_EXERCISE BRIEF:_ Would you reproduce exactly the lines below from the one holding "PBE0 | - | 4.01 |" through the one holding "PW91 | - | 6.71 |", inclusive, and no others?

_EXERCISE DATA:_
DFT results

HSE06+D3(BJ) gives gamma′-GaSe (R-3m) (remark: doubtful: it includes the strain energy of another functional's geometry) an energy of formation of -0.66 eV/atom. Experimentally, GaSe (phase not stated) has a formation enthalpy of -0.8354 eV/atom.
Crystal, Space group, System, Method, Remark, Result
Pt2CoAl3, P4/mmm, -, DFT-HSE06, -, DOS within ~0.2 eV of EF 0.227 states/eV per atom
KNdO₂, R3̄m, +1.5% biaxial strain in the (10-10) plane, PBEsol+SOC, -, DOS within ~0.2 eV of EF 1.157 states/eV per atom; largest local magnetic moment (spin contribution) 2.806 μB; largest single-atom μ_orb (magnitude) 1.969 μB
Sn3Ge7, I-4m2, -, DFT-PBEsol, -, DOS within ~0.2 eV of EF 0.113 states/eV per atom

...

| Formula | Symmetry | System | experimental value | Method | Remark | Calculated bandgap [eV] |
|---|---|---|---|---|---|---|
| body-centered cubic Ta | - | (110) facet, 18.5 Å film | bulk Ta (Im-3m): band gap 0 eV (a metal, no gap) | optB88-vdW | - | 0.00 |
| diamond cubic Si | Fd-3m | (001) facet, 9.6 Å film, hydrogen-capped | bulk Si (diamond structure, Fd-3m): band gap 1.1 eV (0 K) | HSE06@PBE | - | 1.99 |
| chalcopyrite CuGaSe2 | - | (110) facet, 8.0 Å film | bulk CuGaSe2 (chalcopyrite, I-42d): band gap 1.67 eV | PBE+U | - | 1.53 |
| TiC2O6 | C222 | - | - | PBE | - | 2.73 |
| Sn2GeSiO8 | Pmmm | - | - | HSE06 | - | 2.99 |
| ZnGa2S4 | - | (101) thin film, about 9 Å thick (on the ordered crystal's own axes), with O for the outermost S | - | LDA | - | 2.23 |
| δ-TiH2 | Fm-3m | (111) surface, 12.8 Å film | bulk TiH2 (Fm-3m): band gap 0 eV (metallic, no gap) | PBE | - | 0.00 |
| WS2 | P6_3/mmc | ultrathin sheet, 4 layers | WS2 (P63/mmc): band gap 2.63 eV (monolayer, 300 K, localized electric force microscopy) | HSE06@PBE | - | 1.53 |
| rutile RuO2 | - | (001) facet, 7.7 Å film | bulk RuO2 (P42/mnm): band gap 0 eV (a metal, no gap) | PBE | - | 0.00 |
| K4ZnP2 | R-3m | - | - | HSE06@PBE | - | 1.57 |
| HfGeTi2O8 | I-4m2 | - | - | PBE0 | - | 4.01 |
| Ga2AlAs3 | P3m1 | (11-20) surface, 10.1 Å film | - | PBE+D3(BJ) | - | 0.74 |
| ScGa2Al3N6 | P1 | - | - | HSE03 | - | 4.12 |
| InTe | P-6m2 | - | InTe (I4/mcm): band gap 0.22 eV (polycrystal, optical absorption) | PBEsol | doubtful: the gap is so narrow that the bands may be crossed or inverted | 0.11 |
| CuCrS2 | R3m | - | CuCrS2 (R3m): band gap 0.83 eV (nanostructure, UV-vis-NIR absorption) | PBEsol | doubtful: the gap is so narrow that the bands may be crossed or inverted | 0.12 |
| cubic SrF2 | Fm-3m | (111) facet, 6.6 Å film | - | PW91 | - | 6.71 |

_YOUR SOLUTION:_
| HfGeTi2O8 | I-4m2 | - | - | PBE0 | - | 4.01 |
| Ga2AlAs3 | P3m1 | (11-20) surface, 10.1 Å film | - | PBE+D3(BJ) | - | 0.74 |
| ScGa2Al3N6 | P1 | - | - | HSE03 | - | 4.12 |
| InTe | P-6m2 | - | InTe (I4/mcm): band gap 0.22 eV (polycrystal, optical absorption) | PBEsol | doubtful: the gap is so narrow that the bands may be crossed or inverted | 0.11 |
| CuCrS2 | R3m | - | CuCrS2 (R3m): band gap 0.83 eV (nanostructure, UV-vis-NIR absorption) | PBEsol | doubtful: the gap is so narrow that the bands may be crossed or inverted | 0.12 |
| cubic SrF2 | Fm-3m | (111) facet, 6.6 Å film | - | PW91 | - | 6.71 |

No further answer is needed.